Scriptwriter 1: Let’s get Lilian to try and knit something, with hilariously bad results.
Scriptwriter 2: Oh ya, it’ll be totes hilair.
Scriptwriter 1: But what could she knit?
Scriptwriter 2: Dunno, what do people knit for babies? [Googles ‘what do people knit for babies?’ First result is from ‘Ancient Things People used to Knit For Babies.’] It says matinee jacket here.
Scriptwriter 1: Coolio. [Writes it down.] Wonder what a matinee jacket is?
Scriptwriter 2: Dude, who cares? At least it’ll be a couple of scenes without that chump Charlie.
N.B. I fully expect there to be a scene in which it is Charlie who discovers that Lilian has not knitted the jacket herself.
9. Why does no-one seem to remember the last new road story?
What a horrible sense of deja-vu I have about this Road B business.

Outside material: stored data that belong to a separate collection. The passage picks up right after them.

DFT results

crystal	space group	system	theory	remark	result	experiment
high-pressure clinoenstatite (MgO3Si)	C2/c, #15	(100) plane strained biaxially by -1%	revTPSS	-	onset of strong absorption (10 per μm) 6.602 eV; reflectance at 589 nm 7.076 %; refractive index at 589 nm 1.725; extinction coefficient at 589 nm 0.000; refractive index at 193 nm 2.005; extinction coefficient at 193 nm 0.122	unstrained MgO3Si (phase not stated): refractive index = 1.65 (at 589 nm)
L12 NbRu3	-	+1.2% [110] uniaxial strain	WC	-	calculated band gap 0.0 eV	unstrained NbRu3 (phase not stated): band gap = 0 eV (a metal, no gap)
orthorhombic Al3Zr2	Fdd2, #43	(001) plane strained biaxially by -1%	LDA	-	density of states within about 0.2 eV of the Fermi level 0.581 states/eV per atom	-
monoclinic HfPtS8Zr2	P2/m, #10	in the HfZr2PtSe8 lattice	HSE06+D3(BJ)	-	calculated smallest direct gap 2.175 eV	-
A15 Cr3Rh	Pm-3n, #223	(001) plane strained biaxially by -0.5%	GGA-PBEsol	-	calculated band gap 0.0 eV	unstrained Cr3Rh (A15, Pm-3n): band gap = 0 eV (a metal, no gap)
rhombohedral At2HLa	R3m, #160	in the LaFAt2 lattice	r2SCAN+D3(BJ)	-	calculated smallest direct gap 3.105 eV	-
tetragonal Bi2NbSi2Zr	P4mm, #99	+2.4% [001] uniaxial strain	r²SCAN	-	volume 21 Å³ per atom	-
VGeO4	Cmmm	-	PET-OMat-S (machine-learned potential)	-	volume 10 Å³ per atom	-
trigonal HfPtSe6Sn	P3m1, #156	-	r2SCAN+D3(BJ)	-	lattice constant a 3.757 Å; lattice constant c 17.86 Å; density 7.344 g/cm³; mean distance to the nearest neighbour 2.626 Å	-
tetragonal Al2Au5Ca2	P4/mmm, #123	(100) plane strained biaxially by +0.5%	SevenNet-l3i5 (machine-learned potential)	-	volume 21 Å³ per atom	-
trigonal MoN3TiV	P3m1, #156	-	MACE-MPA-0 (machine-learned potential)	-	elastic constant C44 132.6 GPa; Poisson's ratio (Hill average) 0.320; longitudinal speed of sound in a polycrystal 7.598 km/s; transverse speed of sound in a polycrystal 3.910 km/s; elastic Debye temperature 614.0 K	-
orthorhombic ordered LaCuAl0.5Ga2.5	Amm2, #38	-1.2% [001] uniaxial strain	HISS+SOC	-	density of states within about 0.2 eV of the Fermi level 0.296 states/eV per atom	-
Pb2CdSnTe4	Cccm	+1.6% uniaxial strain along [100], other dimensions held	PET-OMat-S (machine-learned potential)	-	energy relative to the unstrained cell 1.619 meV/atom; uniaxial stress, positive in tension 0.957 GPa	-
monoclinic C28H20N2O4	C2/c, #15	-	r2SCAN+D3(BJ)	-	volume 9 Å³ per atom	volume = 9.51 Å³/atom (123 K, diffraction)
Nb2MoWSe8	Pm	-2% biaxial strain in the (001) plane	rev-vdW-DF2	-	density of states within about 0.4 eV of the Fermi level 0.451 states/eV per atom; energy relative to the unstrained cell 11.05 meV/atom; mean in-plane stress, positive in tension -4.187 GPa	-
LaRhGa4Si2	P4/mmm	-	GGA-PBEsol	-	formation energy -0.5 eV per atom	-
UAsTe	P4/nmm	-	GGA-PBEsol	without LO-TO splitting	highest zone-center phonon frequency 193 cm⁻¹	-
trigonal C3MoNbSi	P3m1, #156	P3m1 ordering, 21% unlike pairs	TM	doubtful: it includes the strain energy of another functional's geometry	formation energy 0.2 eV per atom	-
rhombohedral N3O6TlZn	R3, #146	in the CdTlN3O6 lattice	mTASK	doubtful	hole mass (harmonic mean over directions) 1.679 m_e	-
rhombohedral S12WY6	R-3, #148	-	LDA	-	mean electron effective mass 0.71 electron masses	-
BaAlInPo4	P422	-	HSE	doubtful: it includes the strain energy of another functional's geometry	energy relative to the I222 order 2.318 meV/atom	-
orthorhombic AgCu2	Cmcm, #63	-	GGA-PBEsol	-	volume 13 Å³ per atom	-
monoclinic AgF6S16Sb	C2/c, #15	pressure: 1 GPa	LDA	-	volume 19 Å³ per atom	AgF6S16Sb (C2/c) at ambient pressure: volume = 21.92 Å³/atom (diffraction)
Li8Cu	I4/mmm	-2% biaxial strain in the (100) plane	PET-OMat-S (machine-learned potential)	-	energy relative to the unstrained cell 1.530 meV/atom; mean in-plane stress, positive in tension -0.702 GPa	-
AgInSe2 in R-3m, uniaxial strain ε = +1.6% along [1-100] by LDA => density of states within about 0.2 eV of the Fermi level 0.374 states/eV per atom, mean Fermi velocity 4.897 10⁵ m/s
ZrWAl6 in C2/m, (001)-plane biaxial strain: +2% by PBEsol => density of states within about 0.2 eV of the Fermi level 0.379 states/eV per atom, energy relative to the unstrained cell 9.611 meV/atom, mean in-plane stress, positive in tension 4.530 GPa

{"formula": "Ir3Rh2", "sg": "I4/mmm", "xc": "PBEsol+DMFT", "computed E_gap [eV]": 0.00}
{"formula": "Cu6SnGe", "sg": "P4/mmm", "xc": "HSE06 hybrid DFT", "computed E_gap [eV]": 0.00}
DFT results

We ran DFT (LDA) on a sheet of YOI in P4/nmm (1 layer) and found that its theoretical direct gap E_g,dir is 3.901 eV.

Task: estimate the r2SCAN ΔSCF on r2SCAN+rVV10 geometries result for a surface Ni atom (bonded to H and 5 Si, and to Si of the adsorbate; 0.2 Å above the adsorbate-free surface's top heavy atom) beside intact adsorbed SiH3 on bare NiSi(010), in the setting Pnma, whose b is the shortest axis (coverage 0.89 per nm²) (remark: its lab check passed, but had no case like this; the thin slab distorts; the surface is metastable, as it has a lower form; its calibration, in a metal, may not carry over; at best metastable, as a reacted form is lower).
Answer: Ni 2p3/2 BE (vs. E$_{F}$, one-point calibration to experiment) 853.17 eV

Q: What does PBEsol ΔSCF on r2SCAN+rVV10 geometries give for a surface Ni atom (bonded to 6 Al and 3 Ni, and to Ti of the adsorbate; 0.2 Å below the adsorbate-free surface's top heavy atom) beside intact adsorbed TiF4 on bare NiAl(110) (coverage 1.08 per nm²) (remark: its lab check passed, but had no case like this)?
A: The Ni 2p3/2 BE (vs. E$_{F}$, one-point calibration to experiment) is 853.41 eV and the Ni 2p3/2 relative binding energy (substrate line set to zero) is 0.54 eV.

With HSE06 ΔSCF on r²SCAN+rVV10 geometries, we obtain for a surface Al atom (bonded to 4 O, and to O of the adsorbate; 1.6 Å below the adsorbate-free surface's top heavy atom) beside intact adsorbed Hf(OMe)4 on amorphous Al2O3 surface at a coverage of 7.2 OH per nm² (adsorption density 0.90 nm⁻²) (remark: its lab check passed, but had no case like this; one small patch, and a learned potential made the glass; the surface is metastable, as it has a lower form; partly dissociated, with a bond stretched by over 18%; its calibration, in a metal, may not carry over; a bond of the surface opens) an Al 2p3/2 core-electron binding energy (CEBE) from the adsorbate-free substrate's vacuum level on a scale anchored to one measured line of 79.58 eV.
Within r²SCAN, tetragonal LaNi2BiAs (P4/nmm) is found to have a DOS at EF of 0.39 per eV per atom.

CO2* → CO* + O* on Mo(110) with 6.2 × 10¹⁴ O atoms/cm² present beforehand, simulation cell of 1.12 nm² in the surface plane by optB88-vdW//rev-vdW-DF2 (remark: the same calculation in rev-vdW-DF2 missed its lab check on clean surfaces' barriers; the layer rearranges into a higher form than its reference, and a lower one may exist) -> Ea from the adsorbed reactant 0.29 eV, Ea of the reverse step, with the products adsorbed apart as the reference 1.84 eV, transition-state destabilization relative to the clean surface, both energies referenced to the gas (positive = less stable) 0.70 eV
the reaction Ni(iPr-dad)2* → Ni(CH3CH(CH2)NCHCHNCH(CH3)CH3)(iPr-dad)* + H* on Ni-terminated δ-Ni2Si(100) (axes b < a < c), iPr-dad: 1,4-diisopropyl-1,4-diazabutadiene by optB88-vdW//rev-vdW-DF2 (remark: the same calculation in rev-vdW-DF2 missed its lab check; the barrier may be too low, as DFT didn't follow the whole path) -> Ea from the adsorbed reactant 1.01 eV, transition-state energy relative to the gas-phase reactant -1.31 eV
the reaction CH2CHCH2* → CH2CHCH* + H* on Ru(0001) by r2SCAN+rVV10//rev-vdW-DF2 (remark: the same calculation in rev-vdW-DF2 missed its lab check) -> Ea from the adsorbed reactant 0.27 eV
NH3* dissociation to NH2* + H* over the Ru/Si-terminated CsCl-type RuSi(110) slab by r2SCAN+rVV10//rev-vdW-DF2 (remark: the same calculation in rev-vdW-DF2 missed its lab check) -> Ea from the adsorbed reactant 1.62 eV, transition-state energy relative to the gas-phase reactant 0.52 eV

Simulation summary

| compound | system | functional | remark | result |
|---|---|---|---|---|
| amorphous SiO₂ with 4.1 OH/nm² | reaction CH3O3S* + H2O → MeSO3H + OH* at a full inhibitor layer of methanesulfonic acid (bound by MeSO3H + OH* → CH3SO3* + H2O; 3.4 per nm²), 1.45 nm² cell, gas at 10 Pa | transition-state theory on optB88-vdW//r²SCAN+rVV10 | r2SCAN+rVV10 missed its lab check on layers' densities and losses; one patch of a glass that a learned potential made; the loss may only thin the layer; the slab has a lower form | lg(r_net / s⁻¹) per site, competing pathways excluded, T = 150 °C -4.8; lg(r_net / s⁻¹) per site, competing pathways excluded, T = 250 °C -3.9; lg(r_net / s⁻¹) per site, competing pathways excluded, T = 350 °C -3.3; lg(r_net / s⁻¹) per site, competing pathways excluded, T = 450 °C -2.9 |
| RuF₃/RuAl(100) (Al termination, CH₃ precoverage 5.6 nm⁻²) | 1.07 nm² cell | rev-vdW-DF2 | this method missed its lab check on clean surfaces; the layer rearranges into a higher form than its reference, and a lower one may exist | adsorption energy ΔE_ads (exothermic negative) -6.97 eV |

1. Ir(CO)3 adsorbed on Si-terminated IrSi(011) (axes b < a < c): rev-vdW-DF2 (remark: this method missed its lab check) formation energy referenced to solid Ir and gas-phase CH₄, H₂O and H₂ 3.83 eV
2. CCNH adsorbed on Ni/Si-terminated NiSi(111): rev-vdW-DF2 (remark: this method missed its lab check) formation energy (gas-phase references: CH₄, NH₃, H₂) 2.94 eV
3. interstitial chlorine in low-density amorphous InGaZnO₄ (5.53 g/cm³), at a site where it rests at charge -1 as a chloride ion, with Cl bonded to Zn at 2.30 Å, Zn at 2.51 Å, In at 2.77 Å, Fermi level at the conduction band minimum, against ½Cl2: HISS (remark: a learned potential made the glass; not checked against measurements; one site in one model) defect formation energy, q = -1 -0.96 eV
4. Cl_i in a-In-Ga-Zn-O (In:Ga:Zn = 1:4:1), averaged over sites, Fermi level at E_C, chemical potential from ½Cl₂: DFT-r2SCAN (remark: a learned potential made the glass; not checked against measurements) defect formation energy, q = -1 -0.92 eV
5. SiH adsorbed on Ni(111): RPBE//rev-vdW-DF2 (remark: the same calculation in rev-vdW-DF2 missed its lab check) formation energy (reference species: SiH₄(g), H₂(g)) -0.75 eV
6. CNH₂ adsorbed on Ru/Si-terminated CsCl-type RuSi(110): r2SCAN+rVV10//rev-vdW-DF2 (remark: the same calculation in rev-vdW-DF2 missed its lab check) formation energy (gas-phase references: CH₄, NH₃, H₂) 1.63 eV
7. Mo(PF₃)* on Si-terminated t-MoSi₂(112): r2SCAN+rVV10//rev-vdW-DF2 (remark: the same calculation in rev-vdW-DF2 missed its lab check) formation energy referenced to solid Mo and gas-phase HF, PH₃ and H₂ -2.64 eV
8. fluorine substituting for oxygen in amorphous indium gallium zinc oxide (In:Ga:Zn = 5:1:6), for E_F at the conduction band minimum and ½F₂ and ½O₂ reservoirs, at the oxygen site formerly bound to zinc at 2.02 and 2.03 Å and indium at 2.17 and 2.19 Å: DFT-HSE06 (remark: a learned potential made the glass; not checked against measurements; one site in one model) defect formation energy, q = +1 -1.32 eV, defect formation energy, q = -1 -0.01 eV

| Crystal | Space group | System | Theory | Remark | Result | experiment |
|---|---|---|---|---|---|---|
| ZrTiS4 | P-3m1 | +1.2% biaxial strain in the (0001) plane | PBE+D3(BJ) | - | volume 20.3 Å³ per atom | - |
| rock-salt ZrC | Fm-3m | - | PET-MAD-S 1.6 (machine-learned potential) | - | longitudinal speed of sound in a polycrystal 8.010 km/s; transverse speed of sound in a polycrystal 4.887 km/s; elastic Debye temperature 680.4 K | longitudinal speed of sound 8.24 km/s (298 K), Debye temperature 690 K (NaCl type, from elastic constants) |
| orthorhombic SnMoSe4 | Pmma | at 2 GPa | optB86b-vdW | doubtful | density of states within about 0.4 eV of the Fermi level 0.411 states/eV per atom | - |
| ZnPbSeTe | P3m1 | - | MACE-MPA-0 (machine-learned potential) | - | volume 34.0 Å³ per atom | - |
| monoclinic ordered SnS0.5Te0.25Se0.25 | Pm | -2.4% biaxial strain in the (001) plane | rVV10 | doubtful: the gap is so narrow that the bands may be inverted | electron effective mass 0.30 electron masses | - |
| trigonal ordered Ge0.25Si0.75 | P3m1 | at 0.5 GPa | Tersoff (force field) | - | volume 20.5 Å³ per atom | - |
| trigonal Pb2GeSe3 | P-3m1 | - | SCAN | doubtful: the gap is so narrow that the bands may be inverted | hole mass (harmonic mean over directions) 0.084 m_e | - |
| Sn3SiGe4 | P-43m | - | PET-MAD-S 1.6 (machine-learned potential) | - | formation energy 0.05 eV per atom | - |
| tetragonal ordered Ba0.5Sr0.5RuO3 | P4/mmm | - | SevenNet-0 (machine-learned potential) | - | formation energy -1.76 eV per atom | - |
| orthorhombic Ti2NbVS8 | Pmmm | +3% shear strain between [010] and [100] | DFT (PBE) | - | density of states within about 0.4 eV of the Fermi level 0.474 states/eV per atom; spin polarisation near the Fermi level 31.14 %; largest spin moment on one atom 0.849 μB; energy relative to the unstrained cell 2.747 meV/atom; shear stress 1.502 GPa | - |
| tetragonal Na4SrTe2F2 | P4/mmm | - | PET-MAD-S 1.6+D3(BJ) (machine-learned potential) | - | formation energy -1.85 eV per atom | - |
| Cs2Ni2Cl3I3 | Cm | +1% uniaxial strain along [001] | DFT (PBE) | - | lattice constant a 13.62 Å; lattice constant b 8.008 Å; lattice constant c 6.477 Å; density 4.106 g/cm³; mean distance to the nearest neighbour 2.776 Å; shortest distance from I to its first shell of neighbours 2.755 Å | - |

DFT (PBE) run on MoVF6Cl2 (space group Fm-3m) (remark: not the ground state) finished: heat of formation = -1.7 eV per atom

Haven’t we been here before, and not that long ago? (A quick google of Ancient Archers Plots reveals little so I have had to fall back on the Ancient Memory of Man of the House, who recalls Linda Snell and Kate Aldridge in an unholy alliance of nimbyism and hippyness, protesting with placards.) We already know that this story will go all the way, with tears and demos and appeals and more kick-ass scenes with Jill (I like those, mind you), and Ruth’s sighing, “Ooooh Deeeevid, things will nevah be the sem agairn”. Then at the very last minute there will be a reprieve and the Penny Hasset route will be chosen and no-one will care about them because they’re even more fictional, and everyone will go up to Lakey Hill and get tearful about the view and quietly, off mic, drink lots of champagne.
That’s just off the top of my head. What’s baffling you?